The lyrics of ‘Silly Boy Blue’ mention the Potala Palace in the Tibetan city of Lhasa, as well as reincarnation, the concept of the overself (a self-entity above the five factors of a person’s being – form, sensations, perceptions, mental activity, and consciousness), chela (a servant or student).

Eastern Philosophy was fashionable in the mid-Sixties, but Bowie was a more dedicated student than many. In 1966 he visited the Tibet House, a small Buddhist centre in north London, to speak to one of its teachers, Chime Yong Dong Rinpoche.

I stumbled into the Buddhist Society in London when I was about seventeen. Sitting in front of me at the desk was a Tibetan lama, and he looked up and he said ‘Are you looking for me?’ He had a bad grasp of English and in fact was saying ‘Who are you looking for?’ But I needed him to say ‘You’re looking for me.’ It’s absolutely true!

So he became my friend and teacher for quite some time. His name is Chime Yong Dong Rinpoche and he now is head of [unclear; he was Curator of Ancient Tibetan Manuscripts] at the British Museum in London. This was ’65, ’66. That’s when I met him. Around that time I wrote this next song

David Bowie introducing ‘Silly Boy Blue’
Tibet House Benefit concert, 26 February 2001

The two men became firm friends for half a century, with Bowie often seeking advice and guidance. Bowie also introduced Rinpoche to his friend and producer/arranger Tony Visconti, who became another of his students.

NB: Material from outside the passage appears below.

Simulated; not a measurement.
{"formula": "HfSe2", "space_group": "R-3m", "property": "relaxed structure and formation energy", "method": {"name": "r²SCAN+rVV10", "program": "dft", "known_error": "On layered crystals in our tests, it missed measured formation enthalpies by 0.08 eV per atom and volumes by 1.9% on average. Its competing phases and elements may have used any of our builds. Put on one zero, their energies agreed within 0.13 meV per atom in nine of ten, but about one magnetic run in fifty ended in another state."}, "notes": ["A learned potential took the relaxation's first steps, and DFT finished it. No distortion of lower symmetry was looked for, except any that an order of spins or orbitals brings, so the crystal may be unstable against one.", "The values with spin–orbit coupling rest on a further run, with no atom moved. All the others leave it out.", "The hull is built from a list of measured and predicted phases of these elements, in the same method. Most of those were relaxed by a learned potential and then loosely by DFT, which in a few left the potential's cell as it was.", "In our tests the cohesive energies of 22 transition metals missed by 0.4 eV per atom on average, and a compound carries its elements' errors in proportion.", "The formation energy is relative to hcp Hf and trigonal Se.", "With spin–orbit coupling a gap in r²SCAN+rVV10 is usually too narrow, so it needn't be nearer the real one than the gap without."], "caution": "Some of these results are doubtful; see the notes after them.", "values": {"formation_energy_eV_per_atom": -1.537, "energy_above_hull_meV_per_atom": 9, "cohesive_energy_eV_per_atom": 5.57, "band_gap_eV": 0.68, "gap_is_direct": false, "least_direct_gap_eV": 1.74, "density_g_per_cm3": 7.2, "volume_Å3_per_atom": 25.86, "magnetic_order": "none", "formation_energy_with_spin_orbit_eV_per_atom": -1.535, "band_gap_with_spin_orbit_eV": 0.51, "least_direct_gap_with_spin_orbit_eV": 1.51, "dimensions_of_bonding": 2, "is_polar": false, "nearest_neighbours_Å": {"Hf–Se": 2.67}, "neighbours": {"Hf": "6 Se at 2.67 Å [HfSe₆ octahedron]", "Se": "3 Hf at 2.67 Å"}, "shortest_distances_of_other_pairs_Å": {"Hf–Hf": 3.75}, "lowest_mixture_of_other_formulas": [{"formula": "Hf2Se3", "space_group": "Cc", "share_of_atoms": 0.556, "formation_energy_eV_per_atom": -1.461, "structure_is_from": "the Materials Project"}, {"formula": "HfSe3", "space_group": "P2_1/m", "share_of_atoms": 0.444, "formation_energy_eV_per_atom": -1.173, "structure_is_from": "the Materials Project"}], "energy_above_that_mixture_meV_per_atom": -204}, "measured": ["Measured on HfSe2 (phase not stated): band gap 1.13 eV (indirect, bulk).", "Measured on HfSe2 (1T octahedral layered, P-3m1): band gap 1.13 eV.", "Measured on HfSe2 (P-3m1): band gap 1.13 eV (n-type).", "Measured on HfSe2 (P-3m1): density 7.46 g/cm³.", "Measured on HfSe2 (1T, P-3m1): smallest direct gap 2.02 eV (reflectivity)."], "structure": {"cell": {"a": 3.754, "c": 19.073}, "sites": [["Hf", "3a", 0, 0, 0], ["Se", "6c", 0, 0, 0.2517]], "relaxed_in": "r²SCAN+rVV10", "before_relaxation": {"source": "a calculated one from the Alexandria database", "space_group": "R-3m", "cell": {"a": 3.769, "c": 20.742}, "sites": [["Hf", "3a", 0, 0, 0], ["Se", "6c", 0, 0, 0.2574]]}}, "notes_on_the_results": {"notes": ["With a gap as narrow as this crystal's, r²SCAN+rVV10 can put the wrong valley lowest, as it does in Ge.", "Through its 6 Se, Hf shares edges with 6 Hf.", "The strongest bonds, judged by their lengths, form layers, and the shortest contact between those is Se–Se at 3.90 Å.", "The crystal lies 9 meV per atom above another structure of this formula, one from the Materials Project in space group P-3m1. That structure has a formation energy of −1.545 eV per atom and 25.3 Å³ per atom, and is listed with 3 atoms in its primitive cell. On its own mesh of k-points, that structure's gap is 0.8 eV in r²SCAN+rVV10 (a full calculation, which looks between those k-points, may find it up to 1 eV narrower, or closed). The Materials Project or the COD lists a sample in that space group.", "No moments survive from a start with parallel spins.", "The band gap is indirect, from Γ to the zone-boundary point k = (0, 0.5, 1). The least direct gap lies at Γ. Here k is in the reciprocal axes of the conventional cell.", "At its size, the gap in r²SCAN+rVV10 is typically 20 to 40% too narrow, by our tests, and can be under half the real one."]}, "run_times": {"relaxation_and_ground_state": ["The learned potential PET-MAD, first guess at the structure, which DFT may not use (3 atoms): 20 s on 4 vCPUs (AMD EPYC).", "r²SCAN+rVV10 single point, 3 runs (3 atoms): from 4 s (196 k-points) to 6 s (512 k-points) on 4 vCPUs (AMD EPYC), summing to 16 s.", "r²SCAN+rVV10 relaxation, 2 runs (3 atoms): 8 s (500 k-points, 4 steps) and 11 s (256 k-points, 7 steps) on 4 vCPUs (AMD EPYC).", "r²SCAN+rVV10 single point with band energies, 2 runs (3 atoms, 256 k-points): 5 s (bands at 8 k-points) and 9 s (bands at 154 k-points) on 4 vCPUs (AMD EPYC).", "r²SCAN+rVV10+SOC single point with band energies (3 atoms, 196 k-points, bands at 9 k-points): 5 s on 4 vCPUs (AMD EPYC).", "r²SCAN+rVV10+SOC single point with band energies (3 atoms, 196 k-points, with a search for the band edges over many further k-points): 5 s on 16 vCPUs (AMD EPYC).", "Together these used 6.3 vCPU-minutes."]}}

I said, come in young man. Why did you come to see me? He said, I want to become a monk. I asked him, what is your talent? And he said music. I said, so then don’t become monk; you do the music. And from that day that is what he did.
Lama Chime Tulku Rinpoche
The Telegraph, 22 May 2016

Bowie and his then-manager Ken Pitt unsuccessfully attempted to interest Jefferson Airplane, Judy Collins, and Big Brother and the Holding Company in recording their own versions of the song. They had more success with Billy Fury, who released it as the b-side of his March 1968 single ‘One Minute Woman’.

Bowie performed ‘Silly Boy Blue’ at the Tibet House Benefit concert in New York’s Carnegie Hall on 26 February 2001. His stellar backing band included Tony Visconti, Philip Glass, Moby, drummer Zac Alford, and the Scorchio Quartet on strings.